When I teach Lewis structures in class, we use examples to build up four general rules of thumb to draw good structures.
1. Octet! (Especially C, N, O, F)
2. Small formal charges (+1 and -1 are okay)
3. If there are formal charges, negative goes on the more electronegative element
4. Resonance helps!
(In class, we actually go through the reason why these general rules work. I'll skip this so you won't feel like you're in chemistry class. The horror!)

So three seconds later, I have thought of the following structure for C2O.

The problem is that there is the carbon on the left does not have an octet. The structure is somewhat analogous to the interesting resonance structures of carbon monoxide (that we discuss in class). Yes, I think about this about ten seconds after.

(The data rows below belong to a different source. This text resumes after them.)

Hf 9.876 5.753 28.819
O 4.991 10.076 28.825
O 5.195 6.267 28.938
O 10.507 10.299 28.897
Hf 5.557 2.079 29.088
Hf 11.585 8.457 29.108
O 2.44 9.773 29.262
O 0.918 1.801 29.395
O 7.242 3.461 29.372
Hf 5.749 8.12 29.393
O 3.781 1.401 29.793
O 11.026 6.792 30.138
O 9.19 1.827 30.232
Hf 2.341 2.892 30.284
O 2.96 5.02 30.444
O 7.384 8.261 30.359
Hf 10.806 0.428 30.623
Hf 3.662 10.366 30.634
O 9.489 4.609 30.761
O 4.571 8.602 30.976
O 11.452 9.285 31
O 5.777 2.474 31.165
Hf 7.884 3.196 31.401
O 1.941 0.786 31.564
O 1.013 3.623 31.645
Si 10.533 4.43 31.98
Si 7.663 8.368 31.953
O 3.44 3.257 32.128
O 7.01 4.873 32.059
O 2.389 7.152 32.233
O 9.088 7.73 32.246
O 9.82 0.181 32.34
Hf 11.067 7.771 32.255
O 7.435 9.919 32.324
Si 4.812 2.5 32.499
Hf 2.493 5.124 32.516
O 7.67 1.665 32.612
O 4.249 0.96 32.729
O 11.215 5.716 32.667
O 6.441 7.535 32.73
O 3.091 9.752 32.678
Si 8.334 0.24 32.963
Si 2.687 0.403 32.994
O 9.694 3.509 33.049
O 4.684 5.884 32.968
Hf 4.019 7.884 33.021
Si 6.343 5.884 33.1
O 5.427 3.197 33.82
O 11.138 8.704 33.964
O 1.89 0.746 34.3
O 2.417 5.173 34.454
O 7.159 5.797 34.496
O 8.179 0.036 34.567
Si 9.929 3.386 34.735
O 3.367 7.585 34.837
O 11.466 2.838 35.028
O 8.721 2.471 35.244
O 9.601 4.878 35.237
O 9.22 7.434 35.234
O 3.45 2.5 35.26
Si 1.918 1.929 35.442
Si 5.076 2.753 35.385
Si 10.704 8.118 35.409
Si 8.454 6.024 35.481
Si 2.395 6.419 35.493
Si 7.756 1.204 35.606
O 6.141 1.517 35.556
O 11.773 6.945 35.721
O 5.408 3.807 36.572
O 10.791 9.218 36.611
O 1.848 1.242 36.892
O 2.83 5.862 36.938
O 7.844 5.956 36.973
O 8.145 0.747 37.081
H 5.825 9.559 37.1
H 10.725 3.607 37.177
O 4.099 7.864 37.846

Both the structures shown are important because even though both atoms follow the octet rule in the structure on the right, the formal charges do not follow element electronegativity. The whole formalism for Lewis structures is interesting because we attempt to statically represent the dynamical electrons to give ourselves some conceptual understanding of what the electrons are on average doing in the molecule. We cannot actually pinpoint the location of any electron to perfection thanks to the real Heisenberg (not W.W. for the Breaking Bad fans). The structure on the left sort of looks like the C2O structure except you cannot use the same "moving electrons around trick" to get octets around each atom.

Then I thought that one way that C2O could be come stable is by dimerizing to form (C2O)2. I've now used up probably about a minute of grey matter.

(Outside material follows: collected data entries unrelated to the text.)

Zr -12.381 10.07 15.956
Zr -6.915 3.162 16.863
Zr -6.915 6.616 16.863
Zr -6.915 10.069 16.863
Zr -3.278 3.147 17.634
Zr -3.278 6.601 17.634
Zr -3.278 10.054 17.634
Zr -0.352 1.43 18.475
Zr -10.302 3.152 18.497
Zr -0.352 4.884 18.475
Zr -10.302 6.605 18.497
Zr -0.352 8.337 18.475
Zr -10.302 10.059 18.497
Se -8.25 1.427 18.633
Se -8.25 4.88 18.633
Se -8.25 8.333 18.633
Zr -5.462 1.428 19.108
Zr -5.462 4.882 19.108
Zr -5.462 8.335 19.108
Se -2.747 1.421 19.664
Se -2.747 4.874 19.664
Se -2.747 8.328 19.664
Se -12.213 3.154 20.619
Zr -7.494 3.156 20.618
Se -12.213 6.607 20.619
Zr -7.494 6.61 20.618
Se -12.213 10.061 20.619
Zr -7.494 10.063 20.618
Zr -10.12 1.429 20.915
Zr -10.12 4.883 20.915
Zr -10.12 8.336 20.915
Zr -3.98 3.15 21.331
Zr -3.98 6.603 21.331
Zr -3.98 10.057 21.331
Zr -1.352 1.427 21.863
Zr -1.352 4.881 21.863
Zr -1.352 8.334 21.863
Se -5.947 1.425 22.078
Se -5.947 4.878 22.078
Se -5.947 8.332 22.078

The interface (36 As, 36 La, 36 Se, 36 Te and 72 Zr atoms), relaxed in r2SCAN+rVV10:
216
Lattice="0 10.3601 0 -12.5501 0 0 0 0 56" pbc="T T F"
La -11.511 6.822 7.128
La -7.327 6.822 7.128
La -3.144 6.822 7.128
Te -9.421 8.959 7.927
Te -5.237 8.959 7.927
Te -1.054 8.959 7.927
As -9.422 4.862 8.226
As -5.239 4.862 8.226
As -1.055 4.862 8.226
Te -11.498 1.614 9.631
Te -7.314 1.614 9.631
Te -3.131 1.614 9.631
As -11.509 5.607 9.653
As -7.326 5.607 9.653
As -3.143 5.607 9.653
La -11.516 8.918 10.625
La -7.332 8.918 10.625
La -3.149 8.918 10.625
La -9.408 3.507 11.038
La -5.225 3.507 11.038
La -1.042 3.507 11.038
Te -9.417 6.813 12.021
Te -5.234 6.813 12.021
Te -1.05 6.813 12.021
As -9.428 0.432 12.126
As -5.245 0.432 12.126
As -1.062 0.432 12.126
Te -11.504 3.619 13.525
Te -7.321 3.619 13.525
Te -3.138 3.619 13.525
As -11.504 9.961 13.494
As -7.321 9.961 13.494
As -3.138 9.961 13.494
La -11.504 6.795 14.56
La -7.321 6.795 14.56
La -3.138 6.795 14.56
La -9.413 1.615 14.981
La -5.229 1.615 14.981
La -1.046 1.615 14.981
As -9.413 4.78 16.047
As -5.229 4.78 16.047
As -1.046 4.78 16.047
Te -9.413 8.799 16.016
Te -5.229 8.799 16.016
Te -1.046 8.799 16.016
As -11.504 5.58 17.443
As -7.321 5.58 17.443
As -3.138 5.58 17.443
Te -11.504 1.561 17.474
Te -7.321 1.561 17.474
Te -3.138 1.561 17.474
La -11.504 8.745 18.509
La -7.321 8.745 18.509
La -3.138 8.745 18.509
La -9.413 3.565 18.93
La -5.229 3.565 18.93
La -1.046 3.565 18.93
As -9.413 0.4 19.996
As -5.229 0.4 19.996
As -1.046 0.4 19.996
Te -9.413 6.741 19.965
Te -5.229 6.741 19.965
Te -1.046 6.741 19.965
Te -11.504 3.619 21.423
Te -7.321 3.619 21.423
Te -3.138 3.619 21.423
As -11.504 9.961 21.392
As -7.321 9.961 21.392
As -3.138 9.961 21.392
La -11.504 6.795 22.458
La -7.321 6.795 22.458
La -3.138 6.795 22.458
La -9.413 1.615 22.879
La -5.229 1.615 22.879
La -1.046 1.615 22.879
As -9.413 4.78 23.945
As -5.229 4.78 23.945
As -1.046 4.78 23.945
Te -9.413 8.799 23.914
Te -5.229 8.799 23.914
Te -1.046 8.799 23.914
As -3.132 5.495 25.212
Te -7.286 1.571 25.383
Te -3.135 1.881 25.379
As -7.326 5.609 25.393
Te -11.533 1.621 25.543
As -11.272 5.68 25.48
La -3.266 8.245 26.431
La -7.292 8.69 26.405
La -11.474 8.761 26.433
La -9.276 3.566 26.816
La -0.993 3.954 26.806
La -5.233 3.755 26.927
As -1.882 0.377 27.046
Te -9.415 6.675 27.62
As -5.318 0.473 27.797
Te -5.412 6.723 28.011
Te -0.88 6.904 28.017
As -9.147 0.226 28.221
As -3.309 9.996 28.966
La -0.464 1.152 29.332
As -7.04 9.882 29.346
Te -11.157 3.741 29.359
Te -2.993 3.661 29.4
Te -7.168 3.803 29.481
As -10.748 9.606 29.906
La -5.056 1.688 30.605
La -8.906 1.66 30.785
Se -0.978 5.864 31.495
Se -1.099 9.188 31.452
Se -0.991 2.302 31.86
Zr -11.499 7.582 31.932
Zr -11.638 4.091 32.145
Zr -11.653 0.474 32.384
Zr -2.577 4.135 32.837
Zr -2.491 7.485 32.989
Zr -2.452 0.513 33.067
Se -10.062 5.789 33.477
Se -10.057 2.335 33.591
Se -10.013 9.158 33.633
Zr -0.306 5.799 34.333
Zr -0.306 9.142 34.366
Zr -0.283 2.376 34.5
Zr -5.181 0.606 34.568
Zr -5.238 4.024 34.623
Zr -5.235 7.475 34.672
Se -3.106 2.341 34.945
Se -3.132 5.748 34.946
Zr -7.759 5.755 34.935
Zr -7.695 2.28 34.957
Se -3.14 9.194 35.001
Zr -7.687 9.259 34.987
Zr -10.576 0.56 35.716
Zr -10.567 4.078 35.706
Zr -10.58 7.465 35.711
Zr -1.756 0.585 36.549
Zr -1.737 7.474 36.537
Zr -1.756 4.048 36.553
Zr -4.615 2.303 37.325
Zr -4.609 5.752 37.329
Zr -4.619 9.213 37.339
Zr -7.188 0.584 37.434
Se -9.277 2.312 37.39
Zr -7.181 4.026 37.406
Se -9.255 5.758 37.406
Zr -7.183 7.486 37.408
Se -9.269 9.21 37.407
Zr -12.023 2.303 37.952
Zr -12.023 5.756 37.952
Zr -12.023 9.209 37.952
Se -2.179 2.317 38.583
Se -2.179 5.77 38.583
Se -2.179 9.223 38.583
Zr -9.872 0.58 39.427
Zr -9.872 4.033 39.427
Zr -9.872 7.486 39.427
Se -5.143 0.572 39.479
Se -5.143 4.025 39.479
Se -5.143 7.479 39.479
Zr -7.13 2.307 40.147
Zr -7.13 5.76 40.147
Zr -7.13 9.214 40.147
Zr -0.859 0.583 40.227
Zr -0.859 4.036 40.227
Zr -0.859 7.489 40.227
Se -11.418 2.302 40.891
Zr -3.599 2.3 40.94
Se -11.418 5.755 40.891
Zr -3.599 5.753 40.94
Se -11.418 9.208 40.891
Zr -3.599 9.206 40.94
Se -8.457 0.587 41.788
Se -8.457 4.04 41.788
Se -8.457 7.493 41.788
Zr -5.75 0.572 42.421
Zr -5.75 4.025 42.421
Zr -5.75 7.479 42.421
Zr -0.91 2.303 42.945
Zr -0.91 5.756 42.945
Zr -0.91 9.21 42.945
Zr -10.887 0.579 42.989
Se -3.004 0.573 42.991
Zr -10.887 4.032 42.989
Se -3.004 4.026 42.991
Zr -10.887 7.486 42.989
Se -3.004 7.48 42.991
Zr -7.987 2.308 43.814
Zr -7.987 5.761 43.814
Zr -7.987 9.215 43.814
Zr -4.34 2.301 44.694
Zr -4.34 5.755 44.694
Zr -4.34 9.208 44.694
Se -9.377 0.578 45.437
Zr -1.484 0.573 45.408
Se -9.377 4.031 45.437
Zr -1.484 4.026 45.408
Se -9.377 7.485 45.437
Zr -1.484 7.479 45.408
Zr -11.496 2.305 45.529
Zr -11.496 5.758 45.529
Zr -11.496 9.212 45.529
Zr -6.576 0.578 46.003
Zr -6.576 4.032 46.003
Zr -6.576 7.485 46.003
Se -3.773 0.575 46.834
Se -3.773 4.029 46.834
Se -3.773 7.482 46.834
Zr -8.682 2.304 47.385
Zr -8.682 5.757 47.385
Zr -8.682 9.21 47.385
Zr -5.409 2.301 48.081
Zr -5.409 5.755 48.081
Zr -5.409 9.208 48.081
Se -7.307 0.574 48.936
Se -7.307 4.027 48.936
Se -7.307 7.481 48.936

The octet rule is now satisfied. I don't even know if this molecule actually exists or if anyone has made it.

One that I do know exists is C2O2.

Now wouldn't this be better as a formula for COCO-nut water and make better advertising? I've now probably "wasted" 3 minutes total thinking up all of this while still at the grocery store.

Well, no. Because ethenedione is not good for you, nor is it an ingredient in coconut water. (Thank goodness!) What is in coconut water? Companies advertise this as an electrolyte replenisher so it's really just salt water with some sweetness so you don't spew it out of your mouth when attempting to drink it. And the whole point of C2O is its analogy to H2O in an esthetic and non-chemical sense.

What did I learn from this? That my brain automatically thinks about chemistry given half a chance in most any situation. The first time I read the word "unionized" in the popular press, I read it as un-ion-ized, i.e., a chemical species that remains neutral rather than turning into an ion (an electrically charged species). I was all confused for a bit before figuring out my error. However, every time I see the word, I still automatically read it as a chemist for a split second before I quickly realize that context matters. An even worse example was when the word "staycation" showed up on a headline and I actually pronounced it "stay-cat-I-on" and couldn't figure out what it was and someone else had to explain it to me (after a lot of laughing). Maybe no one else but a chemist will find it as funny.

And thus concludes my possibly useless chemistry lesson for the day, which I have found amusing as I muse upon it. Three minutes of thought. An order of magnitude longer to write down the thoughts and preserve them for posterity. Is this what blogging is about?

Quiz for non-chemists: There should be enough information in this article for you to draw a good Lewis structure for CO2. (Now that's a worthy molecule for a great many posts in the future...)